> **Exercise**
Use the text about day trips from London to answer these questions.
(a) How much does a 16-25 Railcard cost?
(b) What is the name of the pub recommended in St. Albans?
(c) From which London station do the off-peak return tickets to Oxford cost about £16?

It’s important (and easy) to travel around England when studying abroad in London.

LONDON DAY TRIP

Studying abroad in London is great: there are an infinite number of possibilities in such a massive city. It can be amazing but it can also be overwhelming, and sometimes you just need to get out of the city for a day. It is also important to remember to explore the other parts of the United Kingdom while you’re abroad in order to truly understand your host country’s culture. Due to my slightly unfortunate class schedule, I can’t take weekend trips, so I have been spending my weekends taking day trips around England, both to see some items on my bucket list and also to discover all the charm that England has to offer.

If you buy a 16-25 Railcard for £30 when you arrive to London, you save 1/3 on all rail journeys throughout the UK for one year. You’ll most likely make up your money within a couple of train trips. I’ve saved so much money because of my railcard and it has definitely encouraged me to take as many day trips around England as possible! Here are ten great day trips you can take around England while you’re abroad, both common tourist destinations and off the beaten path towns. England has something to offer for everyone, and everything is just a train ride away! (the ticket prices listed below are including the 16-25 Railcard discount).

St. Albans Cathedral

St. Albans is a great little town just north of London with some fabulous pubs and a beautiful cathedral. If you’re studying abroad in the fall, you can visit St. Albans near Christmas and go to their fantastic Christmas Market, which is located right next to St. Albans Cathedral (free admission). Grab a bite in the pub called The Boot. It’s incredibly charming and old and has great food. All in all, St. Albans is perfect for wandering and relaxing, especially if you need a little break from the hustle and bustle of London! Return tickets from London Blackfriars and Kings Cross are £7.90 and train rides are about 40 minutes. (Trains that terminate at Bedford call at St. Albans and are much faster than the trains that terminate at St. Albans itself!)

Winchester

Love Jane Austen and green spaces? Head to Winchester to see one of the best preserved medieval Great Halls, Jane Austen’s final place of rest in Winchester Cathedral, and a lovely city with a lot of green space. You can also see some otters at one of the longest running mills in England. It’s the perfect destination on a sunny day-St. Giles Hill, which lies at the south end of the city, offers breathtaking views of the city (and good exercise). If you head to Winchester on a Saturday, wander around the town market. Return tickets are about £22 from London Waterloo and trains are about an hour and a half.

Oxford

Oxford is the oldest school in the English speaking world and definitely one of the prettiest campuses there is. You feel like you step back in time upon arriving at the city. You can visit individual colleges as well as the ones that were used in the filming of Harry Potter. However, opening times listed online are sometimes not accurate and the college visiting hours are short. The best thing to do is make a list of the colleges you want to visit, and just walk to each of them while in Oxford. Also, make sure to bring your student ID in order to get student prices (usually around £1) for visiting the colleges. If you want to visit the famous Duke Humfrey’s Reading Room at Bodleian Library (where they filmed the library scenes in Harry Potter), you need to book a tour ahead of time or at the ticket booth, which will cost about £7. Off-peak return tickets are about £16 from London Paddington.

> **Entries provided**
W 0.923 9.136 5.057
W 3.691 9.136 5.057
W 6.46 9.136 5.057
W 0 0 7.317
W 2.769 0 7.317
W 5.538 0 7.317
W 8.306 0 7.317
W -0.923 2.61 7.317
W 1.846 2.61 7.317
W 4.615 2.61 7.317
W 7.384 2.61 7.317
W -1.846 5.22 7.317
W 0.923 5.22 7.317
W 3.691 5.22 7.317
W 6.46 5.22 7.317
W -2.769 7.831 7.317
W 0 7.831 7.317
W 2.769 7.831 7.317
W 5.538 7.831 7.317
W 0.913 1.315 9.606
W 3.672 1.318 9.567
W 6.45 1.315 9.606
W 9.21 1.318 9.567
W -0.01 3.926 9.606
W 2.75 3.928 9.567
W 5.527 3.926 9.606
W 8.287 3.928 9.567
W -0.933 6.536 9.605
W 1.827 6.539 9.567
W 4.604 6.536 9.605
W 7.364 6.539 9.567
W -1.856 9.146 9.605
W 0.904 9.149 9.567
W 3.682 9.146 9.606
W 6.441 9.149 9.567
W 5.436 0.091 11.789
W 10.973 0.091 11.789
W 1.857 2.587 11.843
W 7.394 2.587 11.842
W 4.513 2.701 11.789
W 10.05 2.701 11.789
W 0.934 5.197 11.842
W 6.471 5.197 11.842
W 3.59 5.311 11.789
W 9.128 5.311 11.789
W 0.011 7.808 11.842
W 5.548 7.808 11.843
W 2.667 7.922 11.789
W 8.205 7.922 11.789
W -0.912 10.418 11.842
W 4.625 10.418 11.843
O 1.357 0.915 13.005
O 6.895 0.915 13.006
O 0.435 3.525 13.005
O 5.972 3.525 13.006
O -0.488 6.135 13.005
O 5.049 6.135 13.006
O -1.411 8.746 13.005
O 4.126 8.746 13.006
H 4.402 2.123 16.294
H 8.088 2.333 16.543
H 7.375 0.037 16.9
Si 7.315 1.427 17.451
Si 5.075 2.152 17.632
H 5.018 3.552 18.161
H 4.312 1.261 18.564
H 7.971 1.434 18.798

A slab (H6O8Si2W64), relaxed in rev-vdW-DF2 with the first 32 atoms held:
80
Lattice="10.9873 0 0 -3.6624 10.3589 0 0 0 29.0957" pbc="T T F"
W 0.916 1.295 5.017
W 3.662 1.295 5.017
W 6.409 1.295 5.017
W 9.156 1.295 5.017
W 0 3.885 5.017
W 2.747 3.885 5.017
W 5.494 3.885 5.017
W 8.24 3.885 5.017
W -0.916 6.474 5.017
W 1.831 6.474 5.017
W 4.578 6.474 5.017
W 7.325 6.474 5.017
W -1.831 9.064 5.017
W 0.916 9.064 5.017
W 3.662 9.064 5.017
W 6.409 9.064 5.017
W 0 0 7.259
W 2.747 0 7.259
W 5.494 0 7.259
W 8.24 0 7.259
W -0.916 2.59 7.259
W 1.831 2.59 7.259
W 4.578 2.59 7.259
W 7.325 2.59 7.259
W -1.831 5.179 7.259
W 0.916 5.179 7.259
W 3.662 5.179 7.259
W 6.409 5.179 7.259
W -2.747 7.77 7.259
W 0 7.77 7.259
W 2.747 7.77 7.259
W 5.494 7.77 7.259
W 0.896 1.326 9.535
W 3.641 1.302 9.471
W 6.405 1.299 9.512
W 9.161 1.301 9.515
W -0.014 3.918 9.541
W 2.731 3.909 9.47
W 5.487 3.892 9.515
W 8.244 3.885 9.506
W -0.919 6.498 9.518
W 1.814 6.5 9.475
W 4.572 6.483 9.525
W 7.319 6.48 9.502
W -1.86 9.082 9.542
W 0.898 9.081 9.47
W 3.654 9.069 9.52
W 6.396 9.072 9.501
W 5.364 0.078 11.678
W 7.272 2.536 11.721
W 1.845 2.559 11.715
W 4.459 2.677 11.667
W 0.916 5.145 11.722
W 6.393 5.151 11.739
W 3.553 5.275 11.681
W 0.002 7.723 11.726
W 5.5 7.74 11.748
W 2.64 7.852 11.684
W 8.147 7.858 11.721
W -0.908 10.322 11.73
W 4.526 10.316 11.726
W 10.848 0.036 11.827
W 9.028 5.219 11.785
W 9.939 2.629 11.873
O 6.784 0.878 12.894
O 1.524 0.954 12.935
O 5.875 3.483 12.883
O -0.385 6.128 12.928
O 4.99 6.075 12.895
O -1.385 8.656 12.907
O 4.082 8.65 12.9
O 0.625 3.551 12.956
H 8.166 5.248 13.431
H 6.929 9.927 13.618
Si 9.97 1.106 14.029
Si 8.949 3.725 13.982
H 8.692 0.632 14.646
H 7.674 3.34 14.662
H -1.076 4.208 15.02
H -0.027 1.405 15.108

---

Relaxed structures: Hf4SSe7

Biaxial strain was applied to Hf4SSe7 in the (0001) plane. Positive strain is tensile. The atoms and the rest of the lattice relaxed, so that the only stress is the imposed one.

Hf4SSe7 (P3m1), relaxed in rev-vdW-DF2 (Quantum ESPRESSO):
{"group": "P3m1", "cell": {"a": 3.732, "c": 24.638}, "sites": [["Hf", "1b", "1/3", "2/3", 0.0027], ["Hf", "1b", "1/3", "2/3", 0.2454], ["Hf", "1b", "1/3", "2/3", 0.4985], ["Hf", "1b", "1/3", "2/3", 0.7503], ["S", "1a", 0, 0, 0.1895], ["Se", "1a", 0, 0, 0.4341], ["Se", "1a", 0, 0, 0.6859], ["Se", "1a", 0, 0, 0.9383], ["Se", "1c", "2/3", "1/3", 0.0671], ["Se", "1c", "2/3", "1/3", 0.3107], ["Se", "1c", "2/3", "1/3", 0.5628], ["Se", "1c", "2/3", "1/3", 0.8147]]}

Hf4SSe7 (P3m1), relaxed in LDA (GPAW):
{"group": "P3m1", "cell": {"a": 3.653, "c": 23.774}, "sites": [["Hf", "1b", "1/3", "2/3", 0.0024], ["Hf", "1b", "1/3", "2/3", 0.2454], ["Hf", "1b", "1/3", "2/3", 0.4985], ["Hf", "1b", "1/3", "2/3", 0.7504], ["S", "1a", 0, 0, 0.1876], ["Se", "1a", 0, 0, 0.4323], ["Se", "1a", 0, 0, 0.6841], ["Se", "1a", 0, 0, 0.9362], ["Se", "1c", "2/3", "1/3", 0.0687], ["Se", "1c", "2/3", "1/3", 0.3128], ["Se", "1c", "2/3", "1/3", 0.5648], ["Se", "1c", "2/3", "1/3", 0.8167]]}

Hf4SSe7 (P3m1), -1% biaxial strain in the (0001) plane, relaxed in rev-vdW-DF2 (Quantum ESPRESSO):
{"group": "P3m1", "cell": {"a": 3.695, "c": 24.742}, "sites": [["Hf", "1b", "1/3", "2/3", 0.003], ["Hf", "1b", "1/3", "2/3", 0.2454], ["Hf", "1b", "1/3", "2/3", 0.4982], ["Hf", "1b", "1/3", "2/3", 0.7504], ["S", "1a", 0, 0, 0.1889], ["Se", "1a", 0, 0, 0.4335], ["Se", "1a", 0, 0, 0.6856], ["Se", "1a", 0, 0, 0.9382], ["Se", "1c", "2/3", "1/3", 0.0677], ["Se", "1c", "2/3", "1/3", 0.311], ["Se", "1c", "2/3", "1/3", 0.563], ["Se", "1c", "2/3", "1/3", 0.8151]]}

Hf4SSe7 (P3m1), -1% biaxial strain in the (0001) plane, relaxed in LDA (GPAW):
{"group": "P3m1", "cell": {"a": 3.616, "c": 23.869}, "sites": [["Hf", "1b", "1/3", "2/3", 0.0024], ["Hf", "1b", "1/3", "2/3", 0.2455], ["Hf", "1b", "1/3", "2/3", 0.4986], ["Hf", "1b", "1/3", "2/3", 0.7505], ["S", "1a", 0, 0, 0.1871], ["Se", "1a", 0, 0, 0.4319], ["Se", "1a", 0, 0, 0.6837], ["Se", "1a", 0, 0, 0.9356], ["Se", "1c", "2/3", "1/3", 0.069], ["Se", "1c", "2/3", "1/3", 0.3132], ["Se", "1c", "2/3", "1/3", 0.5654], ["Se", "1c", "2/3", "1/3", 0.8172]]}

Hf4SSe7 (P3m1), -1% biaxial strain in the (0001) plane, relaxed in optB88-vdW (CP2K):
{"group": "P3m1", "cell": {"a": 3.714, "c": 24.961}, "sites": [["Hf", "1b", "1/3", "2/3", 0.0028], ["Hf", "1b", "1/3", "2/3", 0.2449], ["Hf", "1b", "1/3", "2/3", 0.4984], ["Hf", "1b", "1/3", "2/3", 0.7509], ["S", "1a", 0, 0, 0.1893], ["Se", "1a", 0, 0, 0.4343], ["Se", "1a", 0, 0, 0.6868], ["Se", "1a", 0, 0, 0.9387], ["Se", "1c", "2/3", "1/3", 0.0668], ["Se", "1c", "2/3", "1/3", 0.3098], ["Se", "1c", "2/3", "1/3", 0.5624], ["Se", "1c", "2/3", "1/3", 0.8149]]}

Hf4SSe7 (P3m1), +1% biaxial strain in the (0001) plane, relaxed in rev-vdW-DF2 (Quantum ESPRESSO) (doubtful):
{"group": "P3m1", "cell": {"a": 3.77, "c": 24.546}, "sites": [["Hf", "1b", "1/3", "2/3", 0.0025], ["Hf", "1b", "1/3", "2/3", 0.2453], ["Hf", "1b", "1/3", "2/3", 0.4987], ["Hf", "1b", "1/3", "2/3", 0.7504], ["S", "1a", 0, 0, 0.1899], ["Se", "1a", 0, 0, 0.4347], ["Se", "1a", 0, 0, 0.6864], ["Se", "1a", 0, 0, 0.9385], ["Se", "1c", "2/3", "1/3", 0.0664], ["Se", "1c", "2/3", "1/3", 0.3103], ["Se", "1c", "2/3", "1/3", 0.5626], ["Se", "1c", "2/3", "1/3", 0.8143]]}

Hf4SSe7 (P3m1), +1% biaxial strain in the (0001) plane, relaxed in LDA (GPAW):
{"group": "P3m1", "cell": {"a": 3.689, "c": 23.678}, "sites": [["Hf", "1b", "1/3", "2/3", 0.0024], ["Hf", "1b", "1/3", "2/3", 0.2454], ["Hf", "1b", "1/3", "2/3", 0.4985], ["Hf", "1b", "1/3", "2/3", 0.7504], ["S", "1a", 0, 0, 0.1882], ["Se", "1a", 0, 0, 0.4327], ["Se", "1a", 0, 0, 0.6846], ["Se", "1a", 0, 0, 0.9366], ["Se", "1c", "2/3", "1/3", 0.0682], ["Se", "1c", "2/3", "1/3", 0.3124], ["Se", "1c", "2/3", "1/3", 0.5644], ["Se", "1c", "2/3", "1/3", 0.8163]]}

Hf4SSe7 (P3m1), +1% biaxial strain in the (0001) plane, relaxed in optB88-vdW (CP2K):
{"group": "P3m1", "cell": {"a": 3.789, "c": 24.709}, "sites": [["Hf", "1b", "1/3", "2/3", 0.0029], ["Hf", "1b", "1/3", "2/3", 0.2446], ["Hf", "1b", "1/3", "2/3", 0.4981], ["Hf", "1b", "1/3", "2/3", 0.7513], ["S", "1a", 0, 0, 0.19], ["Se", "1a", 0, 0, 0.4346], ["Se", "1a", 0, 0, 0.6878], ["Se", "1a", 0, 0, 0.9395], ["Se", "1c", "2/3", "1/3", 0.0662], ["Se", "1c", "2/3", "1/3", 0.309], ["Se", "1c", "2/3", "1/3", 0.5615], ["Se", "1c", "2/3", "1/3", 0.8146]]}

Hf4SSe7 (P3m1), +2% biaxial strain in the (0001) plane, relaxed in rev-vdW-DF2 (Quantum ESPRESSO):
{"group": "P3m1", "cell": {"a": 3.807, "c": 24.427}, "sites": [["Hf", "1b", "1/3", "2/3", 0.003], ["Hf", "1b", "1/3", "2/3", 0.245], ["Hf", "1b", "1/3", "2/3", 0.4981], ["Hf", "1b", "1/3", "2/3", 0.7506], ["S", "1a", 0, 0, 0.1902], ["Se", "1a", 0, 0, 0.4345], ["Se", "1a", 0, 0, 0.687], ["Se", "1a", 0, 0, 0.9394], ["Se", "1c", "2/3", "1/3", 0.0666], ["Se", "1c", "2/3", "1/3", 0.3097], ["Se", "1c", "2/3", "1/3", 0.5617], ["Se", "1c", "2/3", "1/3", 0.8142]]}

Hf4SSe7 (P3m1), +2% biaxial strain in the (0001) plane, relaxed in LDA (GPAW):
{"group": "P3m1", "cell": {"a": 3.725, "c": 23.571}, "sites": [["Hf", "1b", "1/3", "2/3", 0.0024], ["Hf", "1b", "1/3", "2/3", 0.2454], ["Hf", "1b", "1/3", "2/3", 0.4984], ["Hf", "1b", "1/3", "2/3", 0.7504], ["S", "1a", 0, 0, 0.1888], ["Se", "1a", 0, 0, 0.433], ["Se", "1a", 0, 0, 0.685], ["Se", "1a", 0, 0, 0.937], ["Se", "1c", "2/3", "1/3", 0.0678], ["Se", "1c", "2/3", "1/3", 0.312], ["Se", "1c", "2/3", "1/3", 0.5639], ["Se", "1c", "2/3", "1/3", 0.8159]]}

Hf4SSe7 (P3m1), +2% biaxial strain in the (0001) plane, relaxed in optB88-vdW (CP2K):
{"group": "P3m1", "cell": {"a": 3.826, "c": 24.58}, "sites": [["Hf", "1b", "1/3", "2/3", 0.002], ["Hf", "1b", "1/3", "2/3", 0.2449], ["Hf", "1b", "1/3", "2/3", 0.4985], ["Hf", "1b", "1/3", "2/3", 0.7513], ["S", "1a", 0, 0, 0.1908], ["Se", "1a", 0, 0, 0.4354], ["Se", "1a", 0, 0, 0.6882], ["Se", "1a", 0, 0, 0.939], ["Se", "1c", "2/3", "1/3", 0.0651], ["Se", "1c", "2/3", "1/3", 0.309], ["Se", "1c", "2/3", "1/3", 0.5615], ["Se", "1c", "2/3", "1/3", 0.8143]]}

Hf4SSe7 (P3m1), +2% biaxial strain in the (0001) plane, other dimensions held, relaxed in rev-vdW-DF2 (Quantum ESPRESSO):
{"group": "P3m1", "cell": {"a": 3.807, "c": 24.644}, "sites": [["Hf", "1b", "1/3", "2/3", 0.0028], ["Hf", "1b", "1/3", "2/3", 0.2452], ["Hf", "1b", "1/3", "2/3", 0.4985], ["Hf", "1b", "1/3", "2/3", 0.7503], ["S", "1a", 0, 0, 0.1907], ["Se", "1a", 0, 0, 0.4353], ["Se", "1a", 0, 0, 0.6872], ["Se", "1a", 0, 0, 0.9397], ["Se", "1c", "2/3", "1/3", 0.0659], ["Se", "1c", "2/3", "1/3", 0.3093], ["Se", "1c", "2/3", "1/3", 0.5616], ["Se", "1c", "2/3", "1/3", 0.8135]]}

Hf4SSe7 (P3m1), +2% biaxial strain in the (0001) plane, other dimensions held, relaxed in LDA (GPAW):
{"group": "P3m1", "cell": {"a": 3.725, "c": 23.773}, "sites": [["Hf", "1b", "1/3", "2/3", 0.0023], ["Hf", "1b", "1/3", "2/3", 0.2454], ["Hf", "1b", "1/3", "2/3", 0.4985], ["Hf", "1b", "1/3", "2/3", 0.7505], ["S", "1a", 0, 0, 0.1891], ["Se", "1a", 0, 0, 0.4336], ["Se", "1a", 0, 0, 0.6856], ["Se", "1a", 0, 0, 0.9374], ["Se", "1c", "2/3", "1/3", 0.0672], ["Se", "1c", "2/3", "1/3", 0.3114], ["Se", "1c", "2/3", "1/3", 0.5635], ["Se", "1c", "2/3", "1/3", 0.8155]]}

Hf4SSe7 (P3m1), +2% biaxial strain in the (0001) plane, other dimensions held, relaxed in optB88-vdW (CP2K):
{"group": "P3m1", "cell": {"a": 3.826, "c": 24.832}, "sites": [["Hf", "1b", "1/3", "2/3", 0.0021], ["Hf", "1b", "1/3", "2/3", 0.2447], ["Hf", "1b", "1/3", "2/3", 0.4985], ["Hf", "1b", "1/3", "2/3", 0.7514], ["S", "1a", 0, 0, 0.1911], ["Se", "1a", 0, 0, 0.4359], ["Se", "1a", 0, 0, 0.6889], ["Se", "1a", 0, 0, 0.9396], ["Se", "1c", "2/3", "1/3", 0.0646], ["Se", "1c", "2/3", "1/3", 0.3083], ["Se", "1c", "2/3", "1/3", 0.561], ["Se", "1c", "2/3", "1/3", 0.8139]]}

> **Response**
(a) A 16-25 Railcard costs £30.
(b) The pub is called The Boot.
(c) The off-peak return tickets to Oxford cost about £16 from London Paddington.